December 12, 2019
Kazi Ehsan Aziz
The application has to let a user upload multiple PDFs together. And on each of those PDFs, an Optical Character Recognition (OCR) operation needs to be run to extract photos and some information.
We decided to use Tesseract to
help us out with the OCR. Our server application was written in
Spring Boot (Java), from which a wrapper
(Tess4j)
would invoke the tesseract-ocr engine.
Our original plan was to let tesseract-ocr manage its own
multithreading to get a PDF OCRed as quickly as possible, and then
move on to the next one in the queue of uploaded PDFs. But
tesseract-ocr in multithread mode was
significantly slower
than in single-thread mode at the time this application was being made.
So we forced each spawned process of tesseract-ocr to use one
thread only by setting OMP_THREAD_LIMIT=1 in the environment.
But now, it would be great if we could launch 4 of those processes
together to make the most of our available CPU cores.
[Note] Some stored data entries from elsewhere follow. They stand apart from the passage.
Simulation summary

compound; case; functional; remark; result
the gas-phase dissociation ZrClBr3⁺ → ZrBr3⁺ + Cl; -; ωB97M-V//ωB97X-D3(BJ); not checked against measurements; dissociation energy at 0 K 2.17 eV
GaCl3 adsorbed on TiN(111), with a full layer of NH in the places of the next N; coverage 1.08 per nm², intact; r2SCAN+rVV10; an idealized termination; "deformation energy of the surface 1.14 eV; deformation energy of the adsorbate 1.05 eV; interaction energy of the deformed adsorbate and surface -3.99 eV; nonlocal dispersion term of the adsorption energy -0.44 eV; zero-point energy change on adsorption 0.03 eV; highest harmonic wavenumber of the adsorbate 366 cm-1"
interstitial hydrogen in amorphous indium gallium zinc oxide (In:Ga:Zn = 1:4:1); -; DD-PBE0; "a learned potential made the glass; the activation energy is too high, to judge by measurements"; standard deviation over samples of the long-range migration barrier from the deepest site (charge +1) 0.13 eV
Pbcn-phase HfO₂ with Sc substituting 6.25% of the cations, compensated by O vacancies at 1.56% of O sites; stress-free, one quasi-random Hf30Sc2O63 cell; HSE06 on r2SCAN+rVV10 geometries; not checked against measurements; computed band gap (counting any defect levels) 5.3 eV
bare β-Si3N4(0001); C atom (bonded to H and 2 C, and to Si of the surface) of intact adsorbed acetylacetone (enol), coverage 0.67 per nm²; PBEsol ΔSCF on r2SCAN+rVV10 geometries; "not checked against measurements; the surface is metastable, as it has a lower form; at best metastable, as a reacted form is lower"; core-level C 1s binding-energy shift (relative to C bonded to H and 2 C in gaseous Hacac) 0.76 eV
gas-phase dissociative electron attachment e⁻ + ZrCpH2 → ZrH2⁻ + Cp; -; ωB97M-V//ωB97X-D3(BJ); not checked against measurements; thermochemical threshold energy at 0 K 4.01 eV
ferroelectric Pca2_1 Hf₀.₅Zr₀.₅O₂(001) film sandwiched between W(110) electrodes under short-circuit conditions; 8 cation planes thick, ordered alloy, bcc W strained to fit the film, abrupt single-domain model, polarization counted from cubic fluorite, with Y in place of all the outermost cations and 1/2 O removed for each outermost cation at its top interface, polarized toward the top interface, at the interface that the polarization points toward; r2SCAN+rVV10; "not checked against measurements; the film reconstructed here"; "areal density of contacts from the film's O to the electrode's W 8.8 per nm²; shortest length of contacts from the film's O to the electrode's W 1.97 Å; mean length of contacts from the film's O to the electrode's W 2.19 Å; areal density of contacts from the film's Y to the electrode's W 34.1 per nm²; shortest length of contacts from the film's Y to the electrode's W 2.95 Å; mean length of contacts from the film's Y to the electrode's W 3.55 Å"
surface reaction CH₄_ads → CH₃_ads + H_ads on single-crystal Rh(111); -; harmonic transition-state theory on r2SCAN+rVV10//rev-vdW-DF2; "the same calculation in rev-vdW-DF2 missed its lab check on barriers; the slab's lower magnetic state isn't used"; "log10 of the forward rate constant in s⁻¹ (200 °C) 6.3; log10 of the forward rate constant in s⁻¹ (300 °C) 7.1; log10 of the forward rate constant in s⁻¹ (400 °C) 7.7; log10 of the backward rate constant in s⁻¹ (300 °C, per site at unit coverages) 6.9; log10 of the reaction probability per collision from the gas (300 °C) -3.6"
amorphous SiO2 with 4.1 OH per nm²; etch step (*O)2SiF(OH) + HF(g) + H2O(g) → (*O)2SiF2 + H2O(g) + H2O(g) (HF replacing OH, with H2O as the proton's relay), at a site where one Si atom starts bonded to F at 1.59, O at 1.59, O at 1.61, O at 1.63 Å, 1.45 nm² cell; r2SCAN+rVV10; "one patch of a glass that a learned potential made; one site of one small amorphous model; the reference surface relaxed to a lower form; the saddle covers only part of the step; the surface is metastable, as it has a lower form"; "Bader charge of the reacting Si atom at the transition state 3.37 e; Bader charge of the reacting F atom at the transition state -0.83 e"
dissociation of rearranged CH₂BrI⁺ into CH₂I and Br⁺ in the gas phase; -; ωB97M-V//ωB97X-D3(BJ); not checked against measurements; dissociation energy at 0 K 4.93 eV
ZnO; silicon incorporated on the zinc sublattice complexed with tin incorporated on the zinc sublattice, charge +2, atom: Si with 4 O at 1.62 to 1.67 Å, part of the defect; r2SCAN ΔSCF; "such values missed their lab check; the frozen core may make Si's shifts 10 to 20% too large"; "core-level Si 2p binding-energy shift (relative to Si on Zn's site at charge +2) -0.26 eV; initial-state part of the Si 2p shift (relative to Si on Zn's site at charge +2) -0.23 eV; final-state (screening) part of the Si 2p shift (relative to Si on Zn's site at charge +2) -0.03 eV"
gaseous AlMePh; name: methyl(phenyl)aluminium; ωB97X-D3(BJ); -; zero-point energy 3.448 eV
(001) CuCl₂; reaction Cu(acac)* + Cl* + Hacac(g) → Cu(acac)2* + HCl(g) at a top Cu atom (originally bonded to 4 Cl), 1.67 nm² cell; HSE06-D3(BJ)//r2SCAN+rVV10; "not checked against measurements; a lower magnetic state may exist; a state is an ion pair, not a neutral adsorbed molecule; a state may be metastable; an electron also moves, which the equation doesn't show; its electronic state is in doubt"; reaction energy of the ligand's uptake 1.40 eV
Sr-doped tetragonal (P42/nmc) Hf₀.₅Zr₀.₅O₂ with Sr on 6.25% of cation sites and compensating vacancies on 3.12% of O sites; clamped to the polar phase's (111) plane at +2% biaxial strain, in its own lowest orientation, one quasi-random Hf15Zr15Sr2O62 cell; r2SCAN+rVV10; the tetragonal cell is distorted, and is tetragonal only on average; "effective coordination number of O 3.4; mean bond length of O 2.154 Å"
the gas-phase addition Ta((CH3)3CN)(N(CH3)2)3 + BH3 → TaH(BH2NC(CH3)3)(N(CH3)2)3; -; ωB97X-D3(BJ); -; "reaction entropy at 298 K and 1 bar -174.8 J/(mol K); zero-point contribution to the reaction enthalpy 18.3 kJ/mol"
the gas-phase dissociation (SiMe2O)3 → C5H15O3Si3 (SMILES C[Si]1O[Si](C)(C)O[Si](C)(C)O1) + CH3; parent molecule: hexamethylcyclotrisiloxane; ωB97M-V//ωB97X-D3(BJ); not checked against measurements; bond dissociation energy at 0 K 4.18 eV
Simulation summary

Q: What does r2SCAN with HSE06 band edges give for Ti_{i} in monoclinic ZrO2 (P2_1/c) (remark: a lower state may be missing)?
A: The most positive stable charge state is 4 e.

Q: What does HSE06 on r2SCAN geometries give for an H atom (of a hydroxyl; nearest O at 1.017 and 1.58 Å; its O has Zn at 2.04 Å (which has 5 O), In at 2.14 Å (5 O), Zn at 2.14 Å (4 O)) at interstitial H (charge -1; as a hydroxyl; nearest metals Zn at 2.3 Å, Zn at 2.3 Å, In at 2.5 Å, Zn at 2.6 Å and Zn at 2.6 Å) in amorphous indium zinc oxide with an atomic In:Zn ratio of 1:5 (remark: such values missed their lab check, which had only other elements; a learned potential made the glass; it may ionize in a larger cell; metals trap two of the electrons, and in HSE06 such forms are almost never as stable as charge +1; includes a lasting rearrangement of the glass)?
A: The quadrupolar coupling C_Q(²H) is 0.153 MHz and the EFG asymmetry parameter η is 0.09.

Task: estimate the harmonic transition-state theory on r2SCAN+rVV10//rev-vdW-DF2 result for the reaction Ta(NH2)F5* → Ta(NH)F5* + H* on N-terminated ε-TaN(10-11) (remark: the same calculation in rev-vdW-DF2 missed its lab check on barriers; a bond is so stretched that an adsorbate may be little more than its pieces; the barrier may be far too high, as the path may not begin at the reactant's lowest pose; further bonds break past the saddle).
Answer: log10 of the forward rate coefficient in s⁻¹ at 200 °C -3.8, log10 of the forward rate coefficient in s⁻¹ at 300 °C -0.6 and log10 of the forward rate coefficient in s⁻¹ at 400 °C 1.6

Task: estimate the RPBE//r2SCAN+rVV10 result for the etch step CH3Cl(g) → CH3 (on 1 O) + Cl (on 1 Ti) (CH3Cl breaking its C-Cl bond) on bare (110) surface of rutile TiO2 (1.15 nm² cell) (remark: not checked against measurements; sensitive to the slab's thickness).
Answer: intrinsic barrier from the adsorbed state 2.01 eV, TS energy relative to separated reactants 2.06 eV, transition-state energy relative to the final state, ETS − EFS 2.43 eV and max_(i<j) (Ej − Ei) along the reaction path 2.06 eV

Task: estimate the transition-state theory on r2SCAN+rVV10 result for the reaction [C2H2N3]* + Hf(NMe2)4 → NMe2* + [C2H2N3]Hf(NMe2)3 (Hf(NMe2)4 = tetrakis(dimethylamido)hafnium) at a full inhibitor layer of 1,2,4-triazole (bound by triazole + OH* → C2H2N3* + H2O; 3.4 per nm²) on amorphous SiO2 with 4.1 OH/nm² (1.45 nm² cell, gas at 10 Pa) (remark: not checked against measurements; one patch of a glass that a learned potential made; the slab has a lower form; with estimated vibrations).
Answer: kB T² d ln k_des/dT for the gaseous product at 250 °C 0.90 eV, lg(A/s⁻¹), desorption of the gaseous product, T = 250 °C 20.3 and lg(k_des/s⁻¹) for gaseous product desorption, T = 250 °C 11.7

Q: What does PBE0-D3(BJ)/SMD//B3LYP-D4 with no outer waters give for the aqueous equilibrium [Co(H2O)6]²⁺ + C5H7O2⁻ ⇌ [Co(C5H7O2)(H2O)4]⁺ + 2 H2O (ligand, in any protonation state: acetylacetonate) (remark: the same calculation in ωB97M-V/SMD missed its lab check; the method's mean absolute error on like measurements is 8.8 log units)?
A: The base-10 logarithm of the binding constant K at 25 °C is 14.4.

Task: estimate the PBE0-D3(BJ)/SMD//B3LYP-D4 result for OH⁻-induced splitting of Ge(GeH3)(SiH3)(OH)-SiH3 (SiGe model cluster) at its Ge–Si bond under aqueous conditions (3 further explicit waters, etchant at 1 mol/L, associative path) (remark: this method missed its lab check).
Answer: relative Gibbs energy of the pre-reactive complex (25 °C, separated reactants as zero) 7.6 kJ mol⁻¹, Gibbs free energy of the first transition state (Ge-O bond formation and H transfer) relative to the separated reactants at 25 °C 35.7 kJ mol⁻¹, Gibbs free energy of the first intermediate (adduct) relative to the separated reactants at 25 °C 35.1 kJ mol⁻¹, free energy of intermediate 2, with the bond cleaved and a new group on the centre, relative to the isolated reactants at 25 °C 79.6 kJ mol⁻¹, G(TS3, H transfer) − G(isolated reactants) at 25 °C 87.1 kJ mol⁻¹ and ΔG of the product complex vs. separated reactants (25 °C) 17.0 kJ mol⁻¹

Task: estimate the r²SCAN result for an O atom (bonded to 1 In, 1 Ga and 2 Zn; 2.78 Å from the defect) at an O vacancy holding one H (charge -1; as H on metal; the missing O was bonded to 1 In and 3 Zn; nearest metals In at 1.4 Å, Zn at 2.2 Å, Zn at 2.4 Å, Zn at 3.0 Å and In at 3.2 Å) in amorphous InGaZnO4 (remark: not checked against measurements; a learned potential made the glass; metals trap two of the electrons, and in HSE06 such forms are almost never as stable as charge +1; includes a lasting rearrangement of the glass; without the cell's charged background, about 0.2 eV higher per unit of positive charge; with the core hole its sign may differ).
Answer: O 1s BE shift (initial state only) vs. mean O BE of the defect-free film 0.04 eV and initial-state O 1s core-level binding energy shift relative to the same atom in the defect-free structure -0.13 eV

Calculated properties

At the r2SCAN meta-GGA level, K3YU2O9 (space group P-3m1) shows a mean Bader basin volume V<sub>Bader</sub> of K of 18.4 Å3, a mean Bader basin volume V<sub>Bader</sub> of Y of 12.5 Å3, a mean Bader basin volume V<sub>Bader</sub> of U of 14.2 Å3 and a mean Bader basin volume V<sub>Bader</sub> of O of 15.6 Å3.
According to r2SCAN+rVV10, C<sub>6</sub>H<sub>11</sub>NO<sub>2</sub> (space group P2<sub>1</sub>/c) has a mean Bader basin volume V<sub>Bader</sub> of C of 7.5 Å3, a mean Bader basin volume V<sub>Bader</sub> of H of 5.5 Å3, a mean Bader basin volume V<sub>Bader</sub> of O of 16.9 Å3 and a mean Bader basin volume V<sub>Bader</sub> of N of 13.1 Å3.
According to r2SCAN meta-GGA, PbCl2-type ThO<sub>2</sub> has a mean Bader basin volume V<sub>Bader</sub> of Th of 16.8 Å3 and a mean Bader basin volume V<sub>Bader</sub> of O of 12.2 Å3.
At the r2SCAN meta-GGA level, ZrPtAuZn (space group F-43m) shows a mean Bader basin volume V<sub>Bader</sub> of Zr of 12.6 Å3, a mean Bader basin volume V<sub>Bader</sub> of Pt of 22.4 Å3, a mean Bader basin volume V<sub>Bader</sub> of Au of 21.3 Å3 and a mean Bader basin volume V<sub>Bader</sub> of Zn of 12.5 Å3.
At the r2SCAN+rVV10 level, C<sub>7</sub>H<sub>4</sub>EuO<sub>5</sub>P (space group Pna2<sub>1</sub>) shows a mean Bader basin volume V<sub>Bader</sub> of Eu of 15.3 Å3, a mean Bader basin volume V<sub>Bader</sub> of H of 5.5 Å3, a mean Bader basin volume V<sub>Bader</sub> of C of 10.3 Å3, a mean Bader basin volume V<sub>Bader</sub> of P of 3.4 Å3 and a mean Bader basin volume V<sub>Bader</sub> of O of 17.2 Å3.
According to r2SCAN meta-GGA, Hf<sub>2</sub>NbTe (space group P4/mmm) has a mean Bader basin volume V<sub>Bader</sub> of Hf of 17.5 Å3, a mean Bader basin volume V<sub>Bader</sub> of Nb of 21.1 Å3 and a mean Bader basin volume V<sub>Bader</sub> of Te of 27.2 Å3.
According to r2SCAN meta-GGA, YW<sub>2</sub>Fe<sub>10</sub> (space group Immm) has a mean Bader basin volume V<sub>Bader</sub> of Y of 14.2 Å3, a mean Bader basin volume V<sub>Bader</sub> of W of 16.8 Å3 and a mean Bader basin volume V<sub>Bader</sub> of Fe of 13.0 Å3.
At the r2SCAN+U level, Cs<sub>2</sub>RbNpBr<sub>6</sub> (space group P2<sub>1</sub>/c) shows a mean Bader basin volume V<sub>Bader</sub> of Cs of 42.1 Å3, a mean Bader basin volume V<sub>Bader</sub> of Rb of 29.2 Å3, a mean Bader basin volume V<sub>Bader</sub> of Np of 22.1 Å3 and a mean Bader basin volume V<sub>Bader</sub> of Br of 46.5 Å3.
According to r2SCAN meta-GGA, CuBe<sub>2</sub>GaSe<sub>4</sub> (space group I-42m) has a mean Bader basin volume V<sub>Bader</sub> of Cu of 14.8 Å3, a mean Bader basin volume V<sub>Bader</sub> of Be of 2.5 Å3, a mean Bader basin volume V<sub>Bader</sub> of Ga of 14.1 Å3 and a mean Bader basin volume V<sub>Bader</sub> of Se of 30.4 Å3.
According to r2SCAN meta-GGA, ZrRuIr<sub>2</sub> (space group P4/mmm) has a mean Bader basin volume V<sub>Bader</sub> of Zr of 11.1 Å3, a mean Bader basin volume V<sub>Bader</sub> of Ru of 15.1 Å3 and a mean Bader basin volume V<sub>Bader</sub> of Ir of 17.7 Å3.
At the r2SCAN+U+rVV10 level, Rb<sub>2</sub>NiAuBr<sub>6</sub> (space group I4/mmm) shows a mean Bader basin volume V<sub>Bader</sub> of Rb of 29.1 Å3, a mean Bader basin volume V<sub>Bader</sub> of Ni of 11.4 Å3, a mean Bader basin volume V<sub>Bader</sub> of Au of 20.4 Å3 and a mean Bader basin volume V<sub>Bader</sub> of Br of 34.2 Å3.
At the r2SCAN meta-GGA level, MnCuZn<sub>2</sub> (space group Fm-3m) shows a mean Bader basin volume V<sub>Bader</sub> of Mn of 12.3 Å3, a mean Bader basin volume V<sub>Bader</sub> of Cu of 13.5 Å3 and a mean Bader basin volume V<sub>Bader</sub> of Zn of 13.6 Å3.
According to r2SCAN meta-GGA, Ca<sub>2</sub>Ag<sub>4</sub>Ga<sub>3</sub>Sn (space group P-4m2) has a mean Bader basin volume V<sub>Bader</sub> of Ca of 15.3 Å3, a mean Bader basin volume V<sub>Bader</sub> of Ag of 24.3 Å3, a mean Bader basin volume V<sub>Bader</sub> of Ga of 20.4 Å3 and a mean Bader basin volume V<sub>Bader</sub> of Sn of 26.2 Å3.
According to r2SCAN meta-GGA, Cs(NH<sub>3</sub>)NH<sub>2</sub> (space group Pnma) has a mean Bader basin volume V<sub>Bader</sub> of Cs of 35.7 Å3, a mean Bader basin volume V<sub>Bader</sub> of N of 19.0 Å3 and a mean Bader basin volume V<sub>Bader</sub> of H of 4.2 Å3.
According to r2SCAN+rVV10, CsZnSnBr<sub>5</sub> (space group C2/c) has a mean Bader basin volume V<sub>Bader</sub> of Cs of 39.7 Å3, a mean Bader basin volume V<sub>Bader</sub> of Zn of 14.0 Å3, a mean Bader basin volume V<sub>Bader</sub> of Sn of 24.0 Å3 and a mean Bader basin volume V<sub>Bader</sub> of Br of 41.5 Å3.
According to r2SCAN+rVV10, CrGeSe<sub>4</sub> (space group C2/m) has a mean Bader basin volume V<sub>Bader</sub> of Cr of 10.2 Å3, a mean Bader basin volume V<sub>Bader</sub> of Ge of 13.0 Å3 and a mean Bader basin volume V<sub>Bader</sub> of Se of 26.8 Å3.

Quartz allows us to create jobs
and then run those jobs concurrently if needed. So, every time a
PDF was successfully uploaded synchronously at the request of the
user, we scheduled a job for it. This asynchronous job would
actually invoke the tesseract-ocr. When done with a PDF, the
job updates a record on our database so that the user can learn
about the OCR completion.
We told Quartz to keep it to 4 concurrent jobs at maximum. And this combination of single-threaded Tesseract and a multi-threaded Quartz, was the sweet spot for our application.